Write the entries out again. Every character must match.
# # # # #
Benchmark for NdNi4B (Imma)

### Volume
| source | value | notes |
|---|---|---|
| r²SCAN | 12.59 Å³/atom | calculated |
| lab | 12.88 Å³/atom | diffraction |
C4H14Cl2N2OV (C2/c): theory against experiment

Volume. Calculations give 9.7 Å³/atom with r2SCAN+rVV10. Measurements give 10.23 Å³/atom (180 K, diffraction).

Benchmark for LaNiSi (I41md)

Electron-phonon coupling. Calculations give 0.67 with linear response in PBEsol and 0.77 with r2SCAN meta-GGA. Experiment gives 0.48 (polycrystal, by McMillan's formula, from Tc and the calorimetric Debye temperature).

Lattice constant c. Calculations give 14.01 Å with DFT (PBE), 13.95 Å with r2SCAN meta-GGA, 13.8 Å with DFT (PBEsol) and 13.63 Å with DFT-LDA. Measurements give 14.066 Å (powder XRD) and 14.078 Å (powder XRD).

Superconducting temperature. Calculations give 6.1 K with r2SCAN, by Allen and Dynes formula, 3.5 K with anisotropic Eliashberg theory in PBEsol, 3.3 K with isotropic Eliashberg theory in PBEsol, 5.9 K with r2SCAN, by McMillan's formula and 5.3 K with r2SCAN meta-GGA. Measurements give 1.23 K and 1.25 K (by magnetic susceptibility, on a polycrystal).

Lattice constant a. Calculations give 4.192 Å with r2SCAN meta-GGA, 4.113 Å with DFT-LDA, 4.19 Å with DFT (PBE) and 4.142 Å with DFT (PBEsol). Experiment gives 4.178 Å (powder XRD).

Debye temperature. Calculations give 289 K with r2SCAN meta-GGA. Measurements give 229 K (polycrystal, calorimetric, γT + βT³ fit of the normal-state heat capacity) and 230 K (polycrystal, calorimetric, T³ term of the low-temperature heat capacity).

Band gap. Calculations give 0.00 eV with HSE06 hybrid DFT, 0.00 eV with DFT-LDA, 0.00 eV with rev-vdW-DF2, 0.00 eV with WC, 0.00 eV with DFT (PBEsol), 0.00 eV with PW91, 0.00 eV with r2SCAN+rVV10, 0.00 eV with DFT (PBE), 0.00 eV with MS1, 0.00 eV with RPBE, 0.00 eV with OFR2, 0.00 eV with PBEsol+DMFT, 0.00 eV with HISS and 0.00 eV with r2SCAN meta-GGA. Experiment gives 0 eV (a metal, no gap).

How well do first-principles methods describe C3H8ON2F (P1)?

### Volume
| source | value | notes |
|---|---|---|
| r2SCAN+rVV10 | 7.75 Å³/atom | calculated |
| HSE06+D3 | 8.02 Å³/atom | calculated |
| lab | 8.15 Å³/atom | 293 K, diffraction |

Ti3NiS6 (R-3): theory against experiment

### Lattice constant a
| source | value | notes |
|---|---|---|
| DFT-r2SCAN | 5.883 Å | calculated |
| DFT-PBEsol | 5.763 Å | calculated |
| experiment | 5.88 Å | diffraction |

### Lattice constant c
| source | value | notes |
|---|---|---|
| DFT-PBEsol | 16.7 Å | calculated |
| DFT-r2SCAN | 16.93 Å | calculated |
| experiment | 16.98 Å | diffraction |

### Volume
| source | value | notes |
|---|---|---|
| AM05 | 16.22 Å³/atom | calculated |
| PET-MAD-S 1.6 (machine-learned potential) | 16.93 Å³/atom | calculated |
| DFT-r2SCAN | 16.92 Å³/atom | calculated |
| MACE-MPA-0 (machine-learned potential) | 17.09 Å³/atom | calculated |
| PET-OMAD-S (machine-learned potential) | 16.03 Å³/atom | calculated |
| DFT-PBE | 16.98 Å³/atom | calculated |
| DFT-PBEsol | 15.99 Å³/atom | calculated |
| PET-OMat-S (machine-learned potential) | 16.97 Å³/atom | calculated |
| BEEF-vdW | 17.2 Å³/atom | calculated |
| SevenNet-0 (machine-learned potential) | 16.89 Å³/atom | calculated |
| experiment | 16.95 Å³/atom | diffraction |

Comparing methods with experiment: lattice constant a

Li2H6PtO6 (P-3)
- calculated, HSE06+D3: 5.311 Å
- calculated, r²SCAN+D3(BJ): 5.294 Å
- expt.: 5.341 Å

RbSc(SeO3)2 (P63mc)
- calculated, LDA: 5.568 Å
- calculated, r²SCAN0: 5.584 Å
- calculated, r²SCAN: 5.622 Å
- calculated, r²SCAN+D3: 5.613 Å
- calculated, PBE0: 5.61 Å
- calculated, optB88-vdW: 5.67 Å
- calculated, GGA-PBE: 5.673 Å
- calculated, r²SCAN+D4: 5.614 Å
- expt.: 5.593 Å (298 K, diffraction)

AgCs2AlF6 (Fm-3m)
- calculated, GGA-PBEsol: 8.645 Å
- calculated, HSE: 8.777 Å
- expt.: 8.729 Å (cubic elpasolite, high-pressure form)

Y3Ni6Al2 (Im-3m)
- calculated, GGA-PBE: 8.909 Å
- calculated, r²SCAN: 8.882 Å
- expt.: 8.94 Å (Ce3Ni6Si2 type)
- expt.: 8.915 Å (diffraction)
# # # # #
_Output for this task_
Benchmark for NdNi4B (Imma)

### Volume
| source | value | notes |
|---|---|---|
| r²SCAN | 12.59 Å³/atom | calculated |
| lab | 12.88 Å³/atom | diffraction |
C4H14Cl2N2OV (C2/c): theory against experiment

Volume. Calculations give 9.7 Å³/atom with r2SCAN+rVV10. Measurements give 10.23 Å³/atom (180 K, diffraction).

Benchmark for LaNiSi (I41md)

Electron-phonon coupling. Calculations give 0.67 with linear response in PBEsol and 0.77 with r2SCAN meta-GGA. Experiment gives 0.48 (polycrystal, by McMillan's formula, from Tc and the calorimetric Debye temperature).

Lattice constant c. Calculations give 14.01 Å with DFT (PBE), 13.95 Å with r2SCAN meta-GGA, 13.8 Å with DFT (PBEsol) and 13.63 Å with DFT-LDA. Measurements give 14.066 Å (powder XRD) and 14.078 Å (powder XRD).

Superconducting temperature. Calculations give 6.1 K with r2SCAN, by Allen and Dynes formula, 3.5 K with anisotropic Eliashberg theory in PBEsol, 3.3 K with isotropic Eliashberg theory in PBEsol, 5.9 K with r2SCAN, by McMillan's formula and 5.3 K with r2SCAN meta-GGA. Measurements give 1.23 K and 1.25 K (by magnetic susceptibility, on a polycrystal).

Lattice constant a. Calculations give 4.192 Å with r2SCAN meta-GGA, 4.113 Å with DFT-LDA, 4.19 Å with DFT (PBE) and 4.142 Å with DFT (PBEsol). Experiment gives 4.178 Å (powder XRD).

Debye temperature. Calculations give 289 K with r2SCAN meta-GGA. Measurements give 229 K (polycrystal, calorimetric, γT + βT³ fit of the normal-state heat capacity) and 230 K (polycrystal, calorimetric, T³ term of the low-temperature heat capacity).

Band gap. Calculations give 0.00 eV with HSE06 hybrid DFT, 0.00 eV with DFT-LDA, 0.00 eV with rev-vdW-DF2, 0.00 eV with WC, 0.00 eV with DFT (PBEsol), 0.00 eV with PW91, 0.00 eV with r2SCAN+rVV10, 0.00 eV with DFT (PBE), 0.00 eV with MS1, 0.00 eV with RPBE, 0.00 eV with OFR2, 0.00 eV with PBEsol+DMFT, 0.00 eV with HISS and 0.00 eV with r2SCAN meta-GGA. Experiment gives 0 eV (a metal, no gap).

How well do first-principles methods describe C3H8ON2F (P1)?

### Volume
| source | value | notes |
|---|---|---|
| r2SCAN+rVV10 | 7.75 Å³/atom | calculated |
| HSE06+D3 | 8.02 Å³/atom | calculated |
| lab | 8.15 Å³/atom | 293 K, diffraction |

Ti3NiS6 (R-3): theory against experiment

### Lattice constant a
| source | value | notes |
|---|---|---|
| DFT-r2SCAN | 5.883 Å | calculated |
| DFT-PBEsol | 5.763 Å | calculated |
| experiment | 5.88 Å | diffraction |

### Lattice constant c
| source | value | notes |
|---|---|---|
| DFT-PBEsol | 16.7 Å | calculated |
| DFT-r2SCAN | 16.93 Å | calculated |
| experiment | 16.98 Å | diffraction |

### Volume
| source | value | notes |
|---|---|---|
| AM05 | 16.22 Å³/atom | calculated |
| PET-MAD-S 1.6 (machine-learned potential) | 16.93 Å³/atom | calculated |
| DFT-r2SCAN | 16.92 Å³/atom | calculated |
| MACE-MPA-0 (machine-learned potential) | 17.09 Å³/atom | calculated |
| PET-OMAD-S (machine-learned potential) | 16.03 Å³/atom | calculated |
| DFT-PBE | 16.98 Å³/atom | calculated |
| DFT-PBEsol | 15.99 Å³/atom | calculated |
| PET-OMat-S (machine-learned potential) | 16.97 Å³/atom | calculated |
| BEEF-vdW | 17.2 Å³/atom | calculated |
| SevenNet-0 (machine-learned potential) | 16.89 Å³/atom | calculated |
| experiment | 16.95 Å³/atom | diffraction |

Comparing methods with experiment: lattice constant a

Li2H6PtO6 (P-3)
- calculated, HSE06+D3: 5.311 Å
- calculated, r²SCAN+D3(BJ): 5.294 Å
- expt.: 5.341 Å

RbSc(SeO3)2 (P63mc)
- calculated, LDA: 5.568 Å
- calculated, r²SCAN0: 5.584 Å
- calculated, r²SCAN: 5.622 Å
- calculated, r²SCAN+D3: 5.613 Å
- calculated, PBE0: 5.61 Å
- calculated, optB88-vdW: 5.67 Å
- calculated, GGA-PBE: 5.673 Å
- calculated, r²SCAN+D4: 5.614 Å
- expt.: 5.593 Å (298 K, diffraction)

AgCs2AlF6 (Fm-3m)
- calculated, GGA-PBEsol: 8.645 Å
- calculated, HSE: 8.777 Å
- expt.: 8.729 Å (cubic elpasolite, high-pressure form)

Y3Ni6Al2 (Im-3m)
- calculated, GGA-PBE: 8.909 Å
- calculated, r²SCAN: 8.882 Å
- expt.: 8.94 Å (Ce3Ni6Si2 type)
- expt.: 8.915 Å (diffraction)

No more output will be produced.